Your instructions
According to the letter on territorial waters below, what was the date of the Attorney General's letter requesting a statement from the Department of State?

711.022/3–452

The Acting Secretary of State to the Attorney General of the United States ( McGrath )

My Dear Mr. Attorney General: Reference is made to your letter dated October 30, 19511 requesting a statement from the Department of State in regard to the position of the United States as to the principles or criteria which govern the delimitation of the territorial waters of the United States. You ask in particular how such delimitation is made in the case of:

(a)
A relatively straight coast, with no special geographic features, such as indentations or bays;
(b)
A coast with small indentations not equivalent to bays;
(c)
Deep indentations such as bays, gulfs, or estuaries;
(d)
Mouths of rivers which do not form an estuary;
(e)
Islands, rocks or groups of islands lying off the coast;
(f)
Straits, particularly those situated between the mainland and offshore islands.

In the formulation of United States policy with respect to territorial waters and in the determination of the principles applicable to any problem connected therewith, such as the problem of delimiting territorial waters, the Department of State has been and is guided by generally accepted principles of international law and by the practice of other states in the matter.

Raw data
{"formula": "trigonal IrRu", "sg": "P-3m1, #164", "case": "(0001)-plane biaxial strain: -2%", "xc": "rev-vdW-DF2", "remark": "doubtful: the average over energy may be far from the value at the Fermi level itself, and can even change the other way", "electronic DOS in a window of about ±0.2 eV centered on the Fermi energy [states/eV per atom]": 0.896}
{"formula": "tetragonal ordered ZrW₀.₅Mo₀.₅", "sg": "P4mm, #99", "xc": "DFT-PBEsol", "electronic DOS in a window of about ±0.2 eV centered on the Fermi energy [states/eV per atom]": 0.988, "mean magnitude of the group velocity on the Fermi surface [10⁵ m/s]": 3.791}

With Stillinger-Weber (force field), we obtain for 21R-zinc sulfide (started as R3m (form 1)) an average volume per atom of 19.8 Å3/atom. In the lab, ZnS (8-layer polytype, P63mc) shows a volume of 19.71 Å³/atom (diffraction).
Calculations on Zn$_{2}$SO$_{4}$ (P2/c) (+1.5% biaxial strain in the (001) plane, other dimensions held) with MACE-MPA-0+D3(BJ) (machine-learned potential) yield an energy relative to the unstrained structure of 1.649 meV atom⁻¹ and a mean in-plane normal stress in the tension-positive convention of 1.191 GPa.
With DFT (LDA), we obtain for a two-dimensional crystal of W$_{2}$S$_{3}$Se (remark: doubtful) a valence band maximum below the vacuum level of 5.58 eV.
With rev-vdW-DF2, we obtain for TaNbN$_{2}$ (Imm2) (+3% biaxial strain in the (001) plane) an energy relative to the unstrained structure of 45.90 meV atom⁻¹ and a mean in-plane normal stress in the tension-positive convention of 21.28 GPa.
Calculations on TaNbMo2S8 (Pm) (-3.6% uniaxial strain along [010]) with r²SCAN+D3(BJ) yield a longest Ta bond length in the first coordination shell of 2.467 Å and a ⟨ε$_{⊥}$⟩ of 0.634 %.
Calculations on BaSrTi$_{2}$O$_{6}$ (BST50) (Fm$\bar{3}$m) (at 20 GPa) with DFT-PBEsol yield a CBM effective mass of 0.51 m_0.
With DFT-PBE, we obtain for Ir3Ni3Cd8 (C2/m) (+2.4% biaxial strain in the (010) plane, other dimensions held) a mean distance to the closest neighbouring atom of 2.706 Å, a minimum distance from Ni to its nearest neighbors of 2.566 Å and a longest Ni bond length in the first coordination shell of 3.253 Å.
With WC, we obtain for SrPbRu$_{2}$O$_{6}$ (I$\bar{4}$2m) (-1% biaxial strain in the (110) plane) a density of states within about 0.2 eV of the Fermi energy of 0.614 states/eV per atom, a spin polarisation in the vicinity of the Fermi level of -23.33 % and a maximum local spin moment of 0.887 μB.
Calculations on TiWSi2 (Pmm2) with DFT-r2SCAN yield a formation energy from the elements of -0.26 eV per atom.
Calculations on HfSi$_{5}$N$_{8}$ (Pm) (+3.6% biaxial strain in the (001) plane) with DFT-PBEsol yield an average volume per atom of 11.9 Å3/atom.
With DFT-PBE, we obtain for Fe$_{4}$CoPtNi$_{4}$ (Pm) (+4.5% biaxial strain in the (001) plane) a longest Ni bond length in the first coordination shell of 2.710 Å and a (001) out-of-plane strain of -3.099 %.
With DFT (LDA), we obtain for a two-dimensional crystal of VSnS$_{4}$ (-0.75% biaxial strain in its plane) a density of states within about 0.2 eV of the Fermi energy of 0.518 states/eV per atom and a maximum local spin moment of 0.000 μB.
Calculations on cubic rubidium cadmium fluoride (Pm$\bar{3}$m) (+0.75% shear strain between [001] and [110]) with DFT-PBE yield a CBM effective mass of 0.43 m_0.
With DFT-PBEsol, we obtain for Th2N2Te (I4/mmm) a formation energy from the elements of -1.88 eV per atom.
With PW91, we obtain for PtGe (platinum monogermanide) (F$\bar{4}$3m) (at 4 GPa) an average volume per atom of 21.7 Å3/atom. As measured, PtGe (Pnma) at ambient pressure has a volume of 16.14 Å³/atom (diffraction).
With GFN1-xTB (tight binding), we obtain for NbRu$_{3}$O$_{8}$ (R$\bar{3}$) a G$_{H}$ of 23.83 GPa, a Hill-averaged Young's modulus of 67.79 GPa, an elastic stiffness constant C$_{11}$ of 179.7 GPa, an elastic stiffness constant C$_{12}$ of 116.9 GPa, an elastic stiffness constant C$_{13}$ of 124.2 GPa and an elastic stiffness constant C$_{33}$ of 230.2 GPa.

DFT (PBEsol) predicts that Ti2Pd4Ni2B [I4/mmm, #139] has an energy of formation of -0.38 eV/atom.

DFT (PBEsol) predicts that SbB4N5 [I-4, #82] (remark: doubtful: the cell is unstable against strain in DFT) has an elastic constant C11 of -491.1 GPa, an elastic constant C12 of 1116 GPa, an elastic constant C13 of 189.5 GPa, an elastic constant C33 of 461.8 GPa and an elastic constant C44 of 34.74 GPa.

HSE12s predicts that MgBe2Zn3Te6 [P3m1, #156] has a computed band gap of 2.60 eV.

optB88-vdW+U gives LuOF [R-3m, #166] (on the lattice of DyOF) a computed smallest direct gap of 5.000 eV.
Calculated properties

B11 TiAu (P4/nmm), (110) surface / GGA-PBEsol / surface energy: 1.69 J/m2
GaGeNb (1 1 3) surface (Fdd2) / r2SCAN+rVV10 / surface energy: 2.00 J/m2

First-principles data

Q: What does PET-OMat-S (machine-learned potential) give for MgY2Ni4Si3 (space group P-4m2)?
A: The volume is 15.6 Å³/atom.

Task: estimate the SevenNet-0+D3(BJ) (machine-learned potential) result for Ca2ZnO3 (space group P-3m1).
Answer: elastic constant C44 46.37 GPa, Poisson's ratio (Hill average) 0.365, longitudinal speed of sound in a polycrystal 6.347 km/s, transverse speed of sound in a polycrystal 2.924 km/s and elastic Debye temperature 425.0 K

DFT results

At the ωB97X-D3(BJ) level, gaseous [(CuBr)2]⁺ (doublet, cation of: copper monobromide dimer) shows a partial charge per Cu atom (Hirshfeld) of 0.56 e, a partial charge per Br atom (Hirshfeld) of -0.06 e, a Hirshfeld spin density on each copper atom of 0.27 and a Hirshfeld spin density on each bromine atom of 0.23.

compound  system  functional  remark  change in adsorption energy from the clean surface (positive if weaker) [eV]
MoO2Cl2 adsorbed on B-precovered Mo(110) with 23.2 B atoms per nm²  in-plane cell area 1.12 nm²  rev-vdW-DF2  this method missed its lab check on clean surfaces; it may split as it lands  3.16
Ru(PF3) adsorbed on the Ru(0001) surface precovered with 5.9 × 10^14 CO/cm²  in-plane cell area 1.02 nm²  r2SCAN+rVV10//rev-vdW-DF2  the same calculation in rev-vdW-DF2 missed its lab check on clean surfaces; a bond is so stretched that an adsorbate may be little more than its pieces; a ligand is bound by another atom than usual  0.50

Final answer
October 30, 1951